Work item –
In the blog post about remembering math, which competition and year does the problem about five points on a sphere come from?

Given text –
All opinions on this site are my own and do not represent those of my employer.

Creative Commons Attribution License

I remember math

Apr 30, 2005, 11:06am EDT

 

 

Sean, a friend of mine at work, asked me the following problem during lunch a few days ago:

Given any five points on a sphere, show that some four of them must lie on a closed hemisphere.

The problem is from the 2002 Putnam and has an easy to explain solution.

Looking through the rest of the 2002 eam, I also like problem B1 from the same year:

Shanille O’Keal shoots free throws on a basketball court. She hits the first and misses the second, and thereafter the probability that she hits the next shot is equal to the proportion of shots she has his so far. What is the probability she hits exactly 50 of her first 100 shots

I like this problem because my first thought was to use a computer to solve it (DP). Heh, It doesn’t hurt to know how to prove things by hand.

Matt at Apr 30, 2005, 09:56pm EDT

Any three points must lie on a plane. The plane that intersects a pair of points and the center of the sphere separates the sphere into hemispheres. Of the remaining three points, at least 2 of them must be in the same hemisphere (pigeonhole principle).


tony at May 01, 2005, 05:38pm EDT

That sounds right. I think it’s sufficient to say, “pick two points and use the great circle that passes through those points.”

Stored data –
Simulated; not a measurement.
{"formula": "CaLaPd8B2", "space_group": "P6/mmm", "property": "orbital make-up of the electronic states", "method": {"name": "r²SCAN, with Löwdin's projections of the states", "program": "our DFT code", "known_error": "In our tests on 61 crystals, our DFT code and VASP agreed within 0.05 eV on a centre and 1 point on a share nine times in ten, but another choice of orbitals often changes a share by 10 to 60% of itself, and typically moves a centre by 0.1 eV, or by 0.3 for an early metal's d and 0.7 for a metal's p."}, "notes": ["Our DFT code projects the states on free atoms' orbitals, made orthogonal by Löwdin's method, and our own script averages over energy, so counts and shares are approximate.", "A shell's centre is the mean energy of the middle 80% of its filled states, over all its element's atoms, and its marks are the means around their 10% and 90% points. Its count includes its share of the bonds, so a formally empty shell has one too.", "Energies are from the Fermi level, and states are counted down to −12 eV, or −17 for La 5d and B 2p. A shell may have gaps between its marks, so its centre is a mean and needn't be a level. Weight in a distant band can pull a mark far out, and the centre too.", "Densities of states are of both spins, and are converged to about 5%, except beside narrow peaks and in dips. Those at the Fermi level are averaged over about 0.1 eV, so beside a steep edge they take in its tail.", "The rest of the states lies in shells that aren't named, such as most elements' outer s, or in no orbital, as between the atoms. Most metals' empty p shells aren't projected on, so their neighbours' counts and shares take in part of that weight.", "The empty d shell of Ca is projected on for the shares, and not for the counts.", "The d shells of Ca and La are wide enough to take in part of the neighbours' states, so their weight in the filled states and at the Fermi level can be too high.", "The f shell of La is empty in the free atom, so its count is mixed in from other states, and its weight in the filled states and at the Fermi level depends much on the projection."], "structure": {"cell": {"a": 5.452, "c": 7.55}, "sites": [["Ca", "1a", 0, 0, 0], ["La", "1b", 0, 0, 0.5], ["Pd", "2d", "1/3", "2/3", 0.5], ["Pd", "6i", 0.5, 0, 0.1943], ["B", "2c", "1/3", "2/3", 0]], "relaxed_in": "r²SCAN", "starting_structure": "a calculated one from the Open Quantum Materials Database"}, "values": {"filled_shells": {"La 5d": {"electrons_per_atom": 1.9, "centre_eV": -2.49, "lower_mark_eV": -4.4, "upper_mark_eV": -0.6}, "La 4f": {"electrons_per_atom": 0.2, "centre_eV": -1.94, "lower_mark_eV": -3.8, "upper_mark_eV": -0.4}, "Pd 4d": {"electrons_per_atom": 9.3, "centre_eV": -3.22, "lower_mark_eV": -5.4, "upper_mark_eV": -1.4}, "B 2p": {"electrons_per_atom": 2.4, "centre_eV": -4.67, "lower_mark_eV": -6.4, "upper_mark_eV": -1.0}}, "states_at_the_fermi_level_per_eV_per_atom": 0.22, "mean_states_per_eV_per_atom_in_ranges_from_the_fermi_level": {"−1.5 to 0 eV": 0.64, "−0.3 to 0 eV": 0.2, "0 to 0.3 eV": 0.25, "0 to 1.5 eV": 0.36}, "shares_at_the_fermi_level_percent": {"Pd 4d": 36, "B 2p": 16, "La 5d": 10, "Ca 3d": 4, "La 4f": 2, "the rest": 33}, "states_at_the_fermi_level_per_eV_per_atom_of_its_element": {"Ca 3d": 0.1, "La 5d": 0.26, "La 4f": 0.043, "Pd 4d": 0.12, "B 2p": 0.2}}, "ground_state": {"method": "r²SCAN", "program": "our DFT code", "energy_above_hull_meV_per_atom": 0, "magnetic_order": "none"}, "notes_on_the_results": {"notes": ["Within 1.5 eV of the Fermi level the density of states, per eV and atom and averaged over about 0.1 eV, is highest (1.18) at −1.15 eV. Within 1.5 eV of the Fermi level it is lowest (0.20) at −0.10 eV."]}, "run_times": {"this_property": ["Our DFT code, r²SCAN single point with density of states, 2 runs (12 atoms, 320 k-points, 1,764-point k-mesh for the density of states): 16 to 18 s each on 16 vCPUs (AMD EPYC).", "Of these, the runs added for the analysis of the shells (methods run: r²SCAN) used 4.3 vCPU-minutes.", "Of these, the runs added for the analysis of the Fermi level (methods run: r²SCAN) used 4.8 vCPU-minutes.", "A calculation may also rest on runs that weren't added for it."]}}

Solution to this problem –
The 2002 Putnam.